11 responses to “Crisis of Faith

  1. This was fantastic. And we must be cosmically connected because I am LITERALLY in the middle of writing a post on a similar topic. When I saw this in my inbox, I was like, NO WAY!!! It makes sense why we are friends. Would you mind if I reference your piece in mine?

  2. Amazing and well said, Shannon! Sometimes I feel crazy when I look at what is being said, “in the name of Christianity.” Peace is an awesome word for the year. Thanks for sharing your post.

  3. Perfectly written and expressed. I wholeheartedly believe spirituality should not be a political issue. It, for me, is a very personal journey. You expressed your feelings on what can easily be a very hot button issue and did it with grace and tact. I just loved this! Btw, I am totally plagued with that whole “Worrying about what other people think” thing. It’s one of the reasons I started blogging and I feel myself being freed a little. Still a work in progress though…

    • Thanks so much! One thing I struggle with when it comes to blogging is what to share and what to keep to myself. It’s hard to know the “right thing” but it is definitely freeing!

  4. As a grieving mother, who lost her only child, I generally follow the blogs of other grieving mothers. Most of us have experienced a crisis in faith because of the lovelessness of fellow Christians. I blogged on my journey and a fellow bloggers crisis’ of faith in December. It is difficult to accept that religion is not perfect. It is harder to accept the lovelessness, and surely the entire bible and Christianity is based on LOVE – the biggest commandment of all.

    • Just as Jesus had tact, it’s a blessing to know that He is perfect. Unfortunately for us followers, we’re still on a journey and perfection is far in the distance.

      I remember after I lost my mom I thought that I really understood and could empathize with others about grief. And while my experience did give me a great perspective, I find I still struggle with knowing how to comfort others going through their own grief journey. Most recently, I wasn’t able to attend the funerals of two dear women (one a family member and one a long-time family friend) due to the weather and road conditions. I purchased sympathy cards but they still sit on my desk, unsent. Because it doesn’t seem enough. And I feel frustrated by that and too paralyzed to do anything.

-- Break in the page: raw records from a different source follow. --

Relaxed structures: Ru4NiAl5

In Ru4NiAl5, one Ni atom in 4 was replaced by Fe or Cu. All runs used one cell of 40 atoms, in which the atoms and the lattice relaxed.

Ru4NiAl5 (P4/mmm), relaxed in r2SCAN:
{"group": "P4/mmm", "cell": {"a": 2.98, "c": 14.638}, "sites": [["Al", "1d", 0.5, 0.5, 0.5], ["Al", "2h", 0.5, 0.5, 0.0974], ["Al", "2h", 0.5, 0.5, 0.2964], ["Ni", "1a", 0, 0, 0], ["Ru", "2g", 0, 0, 0.1932], ["Ru", "2g", 0, 0, 0.3982]]}

Ru4NiAl5 (P4/mmm), relaxed in PBEsol:
{"group": "P4/mmm", "cell": {"a": 2.973, "c": 14.617}, "sites": [["Al", "1d", 0.5, 0.5, 0.5], ["Al", "2h", 0.5, 0.5, 0.0972], ["Al", "2h", 0.5, 0.5, 0.2965], ["Ni", "1a", 0, 0, 0], ["Ru", "2g", 0, 0, 0.1934], ["Ru", "2g", 0, 0, 0.3983]]}

Fe substituting for Ni in Ru4NiAl5 (P4/mmm), 1 in 4, spin-polarized, relaxed in r2SCAN:
{"group": "I4/mmm", "cell": {"a": 5.984, "c": 29.157}, "sites": [["Al", "8f", 0.25, 0.25, 0.25], ["Al", "16m", 0.2439, 0.2439, 0.451], ["Al", "16m", 0.2483, 0.2483, 0.1481], ["Fe", "2a", 0, 0, 0], ["Ni", "2b", 0, 0, 0.5], ["Ni", "4c", 0, 0.5, 0], ["Ru", "4e", 0, 0, 0.0934], ["Ru", "4e", 0, 0, 0.1988], ["Ru", "4e", 0, 0, 0.301], ["Ru", "4e", 0, 0, 0.4024], ["Ru", "8g", 0, 0.5, 0.0967], ["Ru", "8g", 0, 0.5, 0.199]]}

Fe substituting for Ni in Ru4NiAl5 (P4/mmm), 1 in 4, spin-polarized, relaxed in PBEsol:
{"group": "I4/mmm", "cell": {"a": 5.937, "c": 29.304}, "sites": [["Al", "8f", 0.25, 0.25, 0.25], ["Al", "16m", 0.2488, 0.2488, 0.0483], ["Al", "16m", 0.2493, 0.2493, 0.3517], ["Fe", "2a", 0, 0, 0], ["Ni", "2b", 0, 0, 0.5], ["Ni", "4c", 0, 0.5, 0], ["Ru", "4e", 0, 0, 0.0972], ["Ru", "4e", 0, 0, 0.1991], ["Ru", "4e", 0, 0, 0.3007], ["Ru", "4e", 0, 0, 0.4039], ["Ru", "8g", 0, 0.5, 0.0971], ["Ru", "8g", 0, 0.5, 0.1992]]}

Cu substituting for Ni in Ru4NiAl5 (P4/mmm), 1 in 4, relaxed in r2SCAN:
{"group": "I4/mmm", "cell": {"a": 5.977, "c": 29.229}, "sites": [["Al", "8f", 0.25, 0.25, 0.25], ["Al", "16m", 0.2455, 0.2455, 0.4505], ["Al", "16m", 0.2486, 0.2486, 0.1483], ["Cu", "2a", 0, 0, 0], ["Ni", "2b", 0, 0, 0.5], ["Ni", "4c", 0, 0.5, 0], ["Ru", "4e", 0, 0, 0.0953], ["Ru", "4e", 0, 0, 0.1991], ["Ru", "4e", 0, 0, 0.3009], ["Ru", "4e", 0, 0, 0.4022], ["Ru", "8g", 0, 0.5, 0.0966], ["Ru", "8g", 0, 0.5, 0.1991]]}

Cu substituting for Ni in Ru4NiAl5 (P4/mmm), 1 in 4, relaxed in PBEsol:
{"group": "I4/mmm", "cell": {"a": 5.963, "c": 29.191}, "sites": [["Al", "8f", 0.25, 0.25, 0.25], ["Al", "16m", 0.2457, 0.2457, 0.4507], ["Al", "16m", 0.2486, 0.2486, 0.1484], ["Cu", "2a", 0, 0, 0], ["Ni", "2b", 0, 0, 0.5], ["Ni", "4c", 0, 0.5, 0], ["Ru", "4e", 0, 0, 0.0955], ["Ru", "4e", 0, 0, 0.1992], ["Ru", "4e", 0, 0, 0.3009], ["Ru", "4e", 0, 0, 0.4021], ["Ru", "8g", 0, 0.5, 0.0967], ["Ru", "8g", 0, 0.5, 0.1992]]}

And so their daughters don’t know how much they’re loved by me and in my thoughts and my prayers and that’s such a shame.

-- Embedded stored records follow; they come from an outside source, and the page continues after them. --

H 7.546 2.949 17.76
H 9.412 8.403 17.82
C 4.305 11.467 17.789
H 7.734 9.018 17.924
H 1.483 2.944 18.097
H 3.318 8.924 18.106
H 1.609 9.46 18.09
H 5.092 10.747 18.123
N 2.981 11.039 18.234
H 4.517 12.427 18.288
C 9.226 4.65 18.88
C 3.695 4.202 19.009
H 9.506 5.699 19.049
C 9.382 10.816 18.952
H 4.439 3.379 19.143
H 9.614 11.879 19.102
H 4.201 5.154 19.22
H 10.003 4.001 19.352
H 8.273 4.47 19.4
H 10.215 10.212 19.387
H 8.468 10.59 19.522
C 2.876 11.093 19.682
H 2.903 4.066 19.761
H 1.853 10.827 19.99
H 3.091 12.112 20.035
H 3.579 10.393 20.192

A slab (C24Co64H64N8Si64), relaxed in rev-vdW-DF2 with the first 64 atoms held:
224
Lattice="12.4992 0 0 0 12.4992 0 0 0 27.5" pbc="T T F"
Co 0 2.219 6
Co 6.25 2.219 6
Co 3.125 5.344 6
Co 9.374 5.344 6
Co 0 8.469 6
Co 6.25 8.469 6
Co 3.125 11.594 6
Co 9.374 11.594 6
Si 0.983 0 6.055
Si 7.232 0 6.055
Si 4.107 3.125 6.055
Si 10.357 3.125 6.055
Si 0.983 6.25 6.055
Si 7.232 6.25 6.055
Si 4.107 9.374 6.055
Si 10.357 9.374 6.055
Si 4.687 0.58 6.874
Si 10.937 0.58 6.874
Co 2.468 1.562 6.929
Co 8.718 1.562 6.929
Si 1.562 3.704 6.874
Si 7.812 3.704 6.874
Co 5.593 4.687 6.929
Co 11.842 4.687 6.929
Si 4.687 6.829 6.874
Si 10.937 6.829 6.874
Co 2.468 7.812 6.929
Co 8.718 7.812 6.929
Si 1.562 9.954 6.874
Si 7.812 9.954 6.874
Co 5.593 10.937 6.929
Co 11.842 10.937 6.929
Co 4.687 2.468 8.21
Co 10.937 2.468 8.21
Co 1.562 5.593 8.21
Co 7.812 5.593 8.21
Co 4.687 8.718 8.21
Co 10.937 8.718 8.21
Co 1.562 11.842 8.21
Co 7.812 11.842 8.21
Si 0.58 1.562 8.264
Si 6.829 1.562 8.264
Si 3.704 4.687 8.264
Si 9.954 4.687 8.264
Si 0.58 7.812 8.264
Si 6.829 7.812 8.264
Si 3.704 10.937 8.264
Si 9.954 10.937 8.264
Co 5.344 0 9.138
Co 11.594 0 9.138
Si 3.125 0.983 9.084
Si 9.374 0.983 9.084
Co 2.219 3.125 9.138
Co 8.469 3.125 9.138
Si 0 4.107 9.084
Si 6.25 4.107 9.084
Co 5.344 6.25 9.138
Co 11.594 6.25 9.138
Si 3.125 7.232 9.084
Si 9.374 7.232 9.084
Co 2.219 9.374 9.138
Co 8.469 9.374 9.138
Si 0 10.357 9.084
Si 6.25 10.357 9.084
Co 0.013 2.224 10.431
Co 6.261 2.222 10.431
Co 3.144 5.338 10.425
Co 9.395 5.338 10.423
Co 0.013 8.468 10.429
Co 6.259 8.466 10.432
Co 3.147 11.589 10.423
Co 9.394 11.59 10.421
Si 0.986 0 10.476
Si 4.112 3.128 10.492
Si 10.362 3.129 10.49
Si 0.986 6.243 10.483
Si 7.233 6.243 10.48
Si 4.113 9.373 10.491
Si 10.362 9.376 10.482
Si 7.233 12.496 10.479
Si 4.709 0.562 11.335
Si 10.956 0.565 11.332
Co 2.479 1.534 11.295
Co 8.727 1.534 11.294
Si 1.575 3.691 11.299
Si 7.825 3.691 11.295
Si 4.701 6.81 11.344
Si 10.955 6.813 11.334
Co 2.484 7.777 11.297
Co 8.732 7.779 11.291
Si 1.582 9.941 11.284
Si 7.827 9.938 11.287
Co 5.601 10.936 11.343
Co 11.85 10.942 11.331
Co 5.597 4.693 11.352
Co 11.847 4.696 11.354
Co 4.71 2.475 12.608
Co 10.959 2.475 12.604
Co 1.615 5.599 12.602
Co 7.867 5.602 12.594
Co 4.709 8.722 12.614
Co 10.962 8.73 12.596
Co 7.864 11.849 12.591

      I think it may be time to send those cards.

      • One thing that you could send with your cards would be favorite things you remember about the women. No matter the loss, it’s very encouraging to hear stories about those we have lost. As a parent who lost a child, one concern that pricks my heart is that Jason will be forgotten by others who knew him. When people talk about those we have lost we feel like our precious loved one is remembered by someone else. It also brings to life an aspect of our loved one we may not know or may be an encouragement to remember some time when our loved one was alive. It brings our loved ones to life.

        I would also say that it’s never too late to send those cards or send a note with a story of remembrance. It’s not easy to do something or say something from the “safe” side of the fence, but from the bereaved’s side of the fence the silence is awful.

      • Thanks, Rebecca, that’s a great point. I love when people tell me stories they remember about my mom.

        And as someone who lost two very dear friends at a young age (they were both 20)–I still think of them every day, even though it’s now been 17 years. I’m certain Jason’s friends remember him, too.